Contrarian play
Motly fool callingJCP contrarian play
The bears often compare JC Penney to Sears Holdings (NASDAQ:SHLD). But I think that comparison is unfair -- JC Penney is implementing numerous turnaround strategies, while Sears is mostly treading water by closing stores.
On the surface, JC Penney's numbers look weak -- its revenue rose 3% in fiscal 2015, but fell 1% in 2016. Comps growth remained flat last year. Wall Street is expecting top line declines for both 2017 and 2018. On the bright side, JC Penney posted its a full-year profit in 2016, thanks to cost-cutting and streamlining strategies, and its earnings should stay in the black for the next two years.

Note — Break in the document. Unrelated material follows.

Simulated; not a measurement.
{"reaction": "TaCl4(NHiPr) → TaCl4 + NHiPr", "what": "Loss of NHiPr from tetrachloro(isopropylamido)tantalum as a radical, in the gas", "ligands": {"NHiPr": "isopropylamido"}, "about": "Each species is calculated as one uncharged molecule in vacuum, in its lowest form found, whatever its form in a real solid, liquid or vapour. Molecules are chosen to fill series, and some have never been made.", "series": ["Loss of X from TaCl4X as a radical, in the gas"], "method": {"program": "The DFT code, in Gaussian basis sets, with all electrons and scalar relativity (X2C).", "structures": "Shapes, conformers and spins were searched with the learned potential OrbMol-v2. The lowest few of each spin were then relaxed in PBE0-D3(BJ), which also gave the harmonic vibrations. That used x2c-TZVPPall on C and H, and the energies' basis on other atoms.", "energies": "Single points on those structures, each with a search for lower electronic states, in x2c-TZVPPall (quadruple zeta from K on) with added diffuse functions, and with no counterpoise correction. Open shells are unrestricted, and so is a singlet where that lowers it. Each species has the spin that is lowest in ωB97M-V, which is the main method. ωB97M(2) is a double hybrid. Its second-order term can fail badly for a partly filled d shell, above all in the first row.", "CCSD(T)": "On restricted Hartree–Fock orbitals, in x2c-TZVPPall, plus MP2's change on going to x2c-QZVPPall with added diffuse functions. Hf to Hg instead have cc-pwCVTZ-PP and cc-pwCVQZ-PP, with core potentials. The valence is correlated, with any shells just under it, and the rest is frozen. It isn't extrapolated to a complete basis.", "thermal_terms": "An ideal gas at 1 bar, of rigid rotors with PBE0-D3(BJ)'s unscaled harmonic vibrations. The entropy of modes under about 100 cm⁻¹ is damped by Grimme's formula. Only one conformer counts, so entropies and free energies of floppy molecules are rough. All the methods share these terms, and the spin–orbit shift.", "charges_and_bond_orders": "Intrinsic charges and spin populations come from the DFT code's own form of intrinsic atomic orbitals, and bond orders are Wiberg–Mayer indices in similar orbitals.", "spin_orbit_coupling": "Its shift is that of self-consistent two-component PBE0, in a triple-zeta basis with spin–orbit core potentials on heavy atoms. A light degenerate radical has its first-order lowering instead, and a free F, Cl or Br atom has its hydride's shift plus that lowering (an atom's from the DFT code's built-in PBE atom)."}, "check_against_measurements": "This reaction counts as unchecked, as the check had too few cases like it. On 30 measured transition metals' bond enthalpies (nearly all to F, Cl or methyl, and none of them to Zr or Hf), ωB97M-V is off by a mean of 18 kJ/mol (4.8%), and passes the marks that were set beforehand.", "check_of_the_search": "Of 139 random reactions that were searched again, with 2.5 times the effort and other random starts, 0 of 263 species and 2 of 32 saddles came out over 4 kJ/mol lower. The largest fall in a barrier was 41 kJ/mol (13%). The reaction enthalpies moved by a mean of 0.1 kJ/mol (0.04%). That leaves out 1 whose repeat hadn't ended.", "products_less_reactants": {"enthalpy_at_298_K_kJ_per_mol": {"ωB97M-V": 328.5, "PBE0-D3(BJ)": 329.0, "r²SCAN-D4": 326.8, "ωB97M(2)": 349.6, "CCSD(T)": 346.9}, "agreement": "The 5 values agree on its sign. They span 23 kJ/mol, or 7% of ωB97M-V's.", "its_parts_kJ_per_mol": {"ωB97M-V electronic energy": 343.2, "spin–orbit shift": -2.8, "PBE0-D3(BJ) zero-point energy": -13.0, "heating to 298 K": 1.1}, "PBE0-D3(BJ)_entropy_at_298_K_J_per_mol_K": 192, "ωB97M-V_Gibbs_energy_at_1_bar_kJ_per_mol": {"298 K": 271, "500 K": 231, "700 K": 191}, "D3(BJ)_dispersion's_part_of_PBE0's_value_kJ_per_mol": 19.6}, "the_broken_bond_in_PBE0-D3(BJ)": {"ligand": "NHiPr", "distances_Å": {"Ta–N": 1.926}, "bond_order": 1.2, "relaxed_force_constant_N_per_m": 390, "ligand's_intrinsic_charge_e": -0.1, "ligand's_Bader_charge_e": -0.36, "electronic_energy_to_part_the_unrelaxed_fragments_kJ_per_mol": 426, "their_relaxation_afterwards_kJ_per_mol": {"the rest": -78, "the ligand": -5}}, "ceilings_on_the_rate": {"method": "A rough ceiling, as no path was searched: the equilibrium constant, times the rate at which the two products would rejoin if every collision of hard spheres 5 Å across did so, and at most kT/h. A barrier to rejoining, a change of spin or the need to line up makes the real rate lower, perhaps by powers of ten. It's the forward rate alone, in the high-pressure limit, so a small molecule at a reactor's pressure can be far slower, and a surface far faster. The rates aren't checked against measurements, and an error of 10 kJ/mol changes one 8-fold at 300 °C. The methods share their entropies, whose error can be tenfold too, and isn't in the spread.", "200 °C": {"log10_of_the_rate_per_s": {"ωB97M-V": -16.4, "PBE0-D3(BJ)": -16.4, "r²SCAN-D4": -16.2, "ωB97M(2)": -18.7, "CCSD(T)": -18.4}, "spread_across_methods_in_powers_of_ten": 2.5, "in_ωB97M-V": {"set_by": "the products' parting", "ΔH_kJ_per_mol": 327, "log10_of_the_prefactor_of_exp(−ΔH/RT)_per_s": 19.7}}, "300 °C": {"log10_of_the_rate_per_s": {"ωB97M-V": -10.0, "PBE0-D3(BJ)": -10.1, "r²SCAN-D4": -9.9, "ωB97M(2)": -12.0, "CCSD(T)": -11.7}, "spread_across_methods_in_powers_of_ten": 2.1, "in_ωB97M-V": {"set_by": "the products' parting", "ΔH_kJ_per_mol": 326, "log10_of_the_prefactor_of_exp(−ΔH/RT)_per_s": 19.6}}, "400 °C": {"log10_of_the_rate_per_s": {"ωB97M-V": -5.6, "PBE0-D3(BJ)": -5.6, "r²SCAN-D4": -5.5, "ωB97M(2)": -7.2, "CCSD(T)": -7.0}, "spread_across_methods_in_powers_of_ten": 1.8, "in_ωB97M-V": {"set_by": "the products' parting", "ΔH_kJ_per_mol": 324, "log10_of_the_prefactor_of_exp(−ΔH/RT)_per_s": 19.6}}}, "species": [{"species": "TaCl4(NHiPr)", "name": "tetrachloro(isopropylamido)tantalum", "formula": "C3H8Cl4NTa", "spin": "singlet", "starts_relaxed": {"by the learned potential": 32, "by DFT, until clearly higher": 1}, "in_PBE0-D3(BJ)": {"bonds_to_the_centre": [{"ligand": "Cl", "count": 2, "distances_Å": {"Ta–Cl": 2.294}, "bond_order": 0.96, "relaxed_force_constant_N_per_m": 233, "ligand's_intrinsic_charge_e": -0.31}, {"ligand": "Cl", "count": 1, "distances_Å": {"Ta–Cl": 2.318}, "bond_order": 0.94, "relaxed_force_constant_N_per_m": 216, "ligand's_intrinsic_charge_e": -0.31}, {"ligand": "Cl", "count": 1, "distances_Å": {"Ta–Cl": 2.331}, "bond_order": 0.9, "relaxed_force_constant_N_per_m": 206, "ligand's_intrinsic_charge_e": -0.34}, {"ligand": "NHiPr", "count": 1, "distances_Å": {"Ta–N": 1.926}, "bond_order": 1.2, "relaxed_force_constant_N_per_m": 390, "ligand's_intrinsic_charge_e": -0.1}], "angles_degrees": {"Cl–Ta–Cl": [91, 126, 177], "Cl–Ta–N": [88, 89, 117]}, "centre's_charge_e": {"intrinsic": 1.38, "Bader": 2.64}, "dipole_moment_D": 3.62, "highest_filled_level_eV": -8.16, "orbital_gap_eV": 4.97, "zero_point_energy_kJ_per_mol": 304.2, "entropy_at_298_K_J_per_mol_K": 502, "strongest_harmonic_infrared_bands_[cm⁻¹,km/mol]": [[358, 169], [391, 134], [569, 63], [1134, 131], [1396, 88]], "atoms_Å": "Ta 0.000 0.000 0.000; Cl -0.461 1.564 1.614; Cl 1.175 0.365 -1.937; Cl -1.987 0.490 -1.089; Cl 1.963 -0.609 1.101; C -1.636 -3.404 -1.244; C -1.858 -2.561 0.001; C -2.238 -3.404 1.205; N -0.653 -1.785 0.308; H -0.819 -4.113 -1.091; H -2.537 -3.970 -1.485; H -1.387 -2.772 -2.097; H -2.655 -1.844 -0.196; H -3.154 -3.960 1.004; H -1.453 -4.129 1.436; H -2.399 -2.779 2.085; H 0.035 -2.373 0.767"}}, {"species": "TaCl4", "name": "tantalum tetrachloride", "formula": "Cl4Ta", "spin": "doublet", "⟨S²⟩_in_ωB97M-V": 0.752, "starts_relaxed": {"by the learned potential": 16, "by DFT, until clearly higher": 5}, "in_PBE0-D3(BJ)": {"bonds_to_the_centre": [{"ligand": "Cl", "count": 4, "distances_Å": {"Ta–Cl": 2.266}, "bond_order": 1.06, "relaxed_force_constant_N_per_m": 278, "ligand's_intrinsic_charge_e": -0.29}], "angles_degrees": {"Cl–Ta–Cl": [103, 124]}, "centre's_charge_e": {"intrinsic": 1.15, "Bader": 2.23}, "centre's_intrinsic_spin_population": 0.91, "dipole_moment_D": 0.0, "highest_filled_level_eV": -5.84, "orbital_gap_eV": 2.72, "zero_point_energy_kJ_per_mol": 12.6, "entropy_at_298_K_J_per_mol_K": 382, "strongest_harmonic_infrared_bands_[cm⁻¹,km/mol]": [[107, 7], [392, 58], [406, 204]], "atoms_Å": "Ta 0.000 0.000 0.000; Cl 0.661 -1.938 -0.971; Cl 1.082 1.975 -0.246; Cl 0.254 -0.437 2.209; Cl -1.998 0.399 -0.992"}}, {"species": "NHiPr", "name": "isopropylaminyl radical", "formula": "C3H8N", "smiles": "CC(C)[NH]", "spin": "doublet", "⟨S²⟩_in_ωB97M-V": 0.754}], "run_times": ["search over shapes, conformers and spins, with the learned potential OrbMol-v2, 3 runs (5 to 17 atoms): 19 to 187 s each on 4 vCPUs (AMD EPYC).", "PBE0-D3(BJ) relaxations and vibrations, in the DFT code (17 atoms): 610 s on 8 vCPUs (AMD EPYC).", "single points in four functionals, with PBE0's charges and bond orders, in the DFT code (17 atoms): 285 s on 8 vCPUs (Intel Xeon).", "PBE0-D3(BJ) relaxations and vibrations, in the DFT code, 2 runs (5 to 12 atoms): 43 to 1,761 s each on 4 vCPUs (AMD EPYC).", "single points in four functionals, with PBE0's charges and bond orders, in the DFT code, 2 runs (5 to 12 atoms): 61 to 140 s each on 4 vCPUs (AMD EPYC).", "PBE0 single points without and with spin–orbit coupling, in the DFT code (17 atoms): 36 s on 8 vCPUs (Intel Xeon).", "CCSD(T) in a triple-zeta basis, and MP2 in a quadruple-zeta one, in the DFT code (17 atoms): 572 s on 32 vCPUs (AMD EPYC).", "PBE0 single points without and with spin–orbit coupling, in the DFT code, 2 runs (5 to 12 atoms): 42 to 47 s each on 4 vCPUs (AMD EPYC).", "CCSD(T) in a triple-zeta basis, and MP2 in a quadruple-zeta one, in the DFT code (5 atoms): 214 s on 16 vCPUs (AMD EPYC).", "CCSD(T) in a triple-zeta basis, and MP2 in a quadruple-zeta one, in the DFT code (12 atoms): 126 s on 8 vCPUs (AMD EPYC).", "PBE0-D3(BJ) single points of the two unrelaxed fragments, in the DFT code (5 atoms): 18 s on 8 vCPUs (AMD EPYC)."]}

JC Penney plans to boost sales by expanding its home improvement and athletic apparel departments, offering more plus-size apparel, and upgrading its website and analytics capabilities. It also added toy shops, unveiled a B2B program for selling furnishings to hotels, and expanded its Sephora in-store locations. This scattershot strategy might widen its moat against Amazon, but it remains an uphill battle.
Nonetheless, JC Penney looks very cheap at 0.1 times sales and 19 times forward earnings. If the retailer can stop its bleeding, as Wall Street's forecasts suggest, it could be an impressive comeback play.